Initially I added in zabbix the item to monitor on each node I needed, created a separate table in MySQL to hold the final list and then made a cron script that would do the following:
- retrieve a list of nodes that have a given item by item key_ with Zabbix API
- retrieve all items by itemid that I found out in a previous query with Zabbix API
- for each item, retrieve the latest history with Zabbix API
- for each history, split the text by new line to get addresses and then add each address with source host and timestamps in the final MySQL table, or update the timestamp and source in case address is already in the list
With total size of the list about 5K addresses, all of the above was taking around 4-5 minutes and was consuming a lot of CPU and memory on the server. As I was limited on server resources and wanted the list to be updated every minute, I decided to avoid using Zabbix API and try to the job with plain MySQL queries. As I am only interested in the latest history for each node, I recalled my own post that I did a while ago on SQL GROUP BY with subqueries. Checking zabbix SQL structure around and a bit of playing with queries, I ended up with the single request that will give me all I need:
SELECT * FROM (SELECT h.host,hi.id,hi.value\ FROM hosts AS h, items AS i, history_text AS hi\ WHERE i.hostid=h.hostid AND hi.itemid=i.itemid\ AND h.status<>3 AND i.key_ LIKE 'my_item_key%'\ AND hi.value <> '' ORDER BY hi.clock DESC) tmp_table\ GROUP BY host;
The sub-query will give me hostname, history entry id and history values from history_text for non template hosts (status <> 3), with non empty value for the item key_ I want order by time newest first and then the main query will take that list shrink it down to have only on entry per host which will be the newest one.
Now having this list, for each result raw, I can split the value by newline to extract all addresses and add them or update one by one in the final table.
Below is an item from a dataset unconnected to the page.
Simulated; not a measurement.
{"formula": "Tl3Sc2VS6", "space_group": "C2/m", "property": "effective masses", "method": {"name": "r²SCAN without spin–orbit coupling or phonons, as the bare bands' conductivity masses, averaged over each edge's carriers at 300 K", "program": "The DFT code and BoltzTraP2 26.3.1", "known_error": "We have no test on magnets, whose masses depend strongly on the functional."}, "notes": ["A carrier's mass is the harmonic mean over directions.", "The distance to the next band is the least at one k-point, among the states within 0.1 eV of the edge.", "A density-of-states mass is that of one band with both spins which would hold as many carriers.", "Spin–orbit coupling on its heavy atoms can change the masses markedly.", "The moments are held in their order, which a real crystal may have lost at 300 K. Another order, even of nearly the same energy, can halve or double a heavy mass.", "Coordinates of k are in the reciprocal axes of the conventional cell.", "The remaining notes are on the crystal's structure and ground state.", "r²SCAN can choose the wrong magnetic order, or give one to a crystal that really has none."], "caution": "Some of these results are doubtful; see the notes after them.", "values": {"electron_mass_mₑ": 1.5, "electron_masses_by_direction_mₑ": {"at 4° from [101]": 0.73, "along b": 2.2, "at 6° from [10−1]": 6.5}, "electron_density_of_states_mass_mₑ": 1.1, "effective_density_of_conduction_states_at_300_K_per_cm3": 2.8e+19, "conduction_bottom_at": "zone-boundary point k = (0, 1, 0.5)", "distance_to_the_next_conduction_band_of_its_spin_eV": 0.8, "distance_to_the_conduction_bottom_of_the_other_spin_eV": 0.65, "hole_mass_mₑ": 0.42, "hole_masses_by_direction_mₑ": {"at 4° from the normal to the ab plane": 0.2, "at 4° from a": 0.8, "along b": 1.2}, "hole_density_of_states_mass_mₑ": 0.46, "effective_density_of_valence_states_at_300_K_per_cm3": 7.9e+18, "valence_top_at": "zone-boundary point k = (0, 0, 0.5)", "distance_to_the_next_valence_band_of_its_spin_eV": 0.3, "distance_to_the_valence_top_of_the_other_spin_eV": 0.02}, "structure": {"cell": {"a": 6.509, "b": 11.149, "c": 7.764, "beta": 106.48}, "sites": [["Tl", "2a", 0, 0, 0], ["Tl", "4g", 0, 0.3296, 0], ["Sc", "4h", 0, 0.1654, 0.5], ["V", "2d", 0, 0.5, 0.5], ["S", "4i", 0.2385, 0, 0.6911], ["S", "8j", 0.2219, 0.3403, 0.6833]], "relaxed_in": "r²SCAN", "starting_structure": "a calculated one from the Alexandria database"}, "ground_state": {"method": "r²SCAN", "program": "dft", "energy_above_hull_meV_per_atom": 33, "magnetic_order": "ferromagnetic"}, "notes_on_the_results": {"notes": ["The gap of these bands, 0.22 eV, is well under HSE06's, 1.03, but HSE06 can overstate the gaps of such compounds, so either may be the nearer.", "The real crystal may be a metal, without these band edges.", "The remaining notes are on the crystal's structure and ground state.", "Calculated moments can open a gap as narrow as this crystal's in one that is really a metal, as r²SCAN's do in TaSe₂, though a real gap may also be wider."]}, "run_times": {"this_property": ["r²SCAN single point with band energies, 6 runs (12 atoms, 192 k-points, spin-polarised): from 36 s (bands at 212 k-points) to 64 s (bands at 320 k-points) on 16 vCPUs (Intel Xeon), summing to 5.0 min.", "BoltzTraP2, band interpolation and Boltzmann transport (12 atoms, 4 bands, 776 irreducible k-points): 25 s on 4 vCPUs (AMD EPYC).", "Together these used 82 vCPU-minutes."]}}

Here comes in another trick that I that I described in my old post here: since I need to update the source for already existed entries in the final table while adding anything that is not there, I run the insert with the following SQL statement, considering that the address field is a primary key and is unique:
INSERT INTO final_table (address,source)\ VALUES('$address','$source')\ ON DUPLICATE KEY UPDATE source='$host';
So whenever there is a conflict on address field, the source field is getting updated with the new value.
After changing Zabbix API queries to native SQL, the script runs few seconds and consumes almost nothing, as it is relying on MySQL engine to do most of the job, I MySQL can do it much better.
Finally, if there is no interest in history items after they were imported into final_table, it is possible to delete all raws for the items from history_text for a given key_ table with the following SQL query:
DELETE FROM history_text WHERE itemid IN\ (SELECT hi.id FROM items AS i, history_text AS hi\ WHERE hi.itemid=i.itemid AND i.key_ LIKE 'my_item_key%');
This is an alternative to relying on Zabbix housekeeper that will do the job, but a bit later. And if polling of the nodes for this item is pretty frequent and resulted values are pretty big – it will consume space in MySQL that we want to avoid.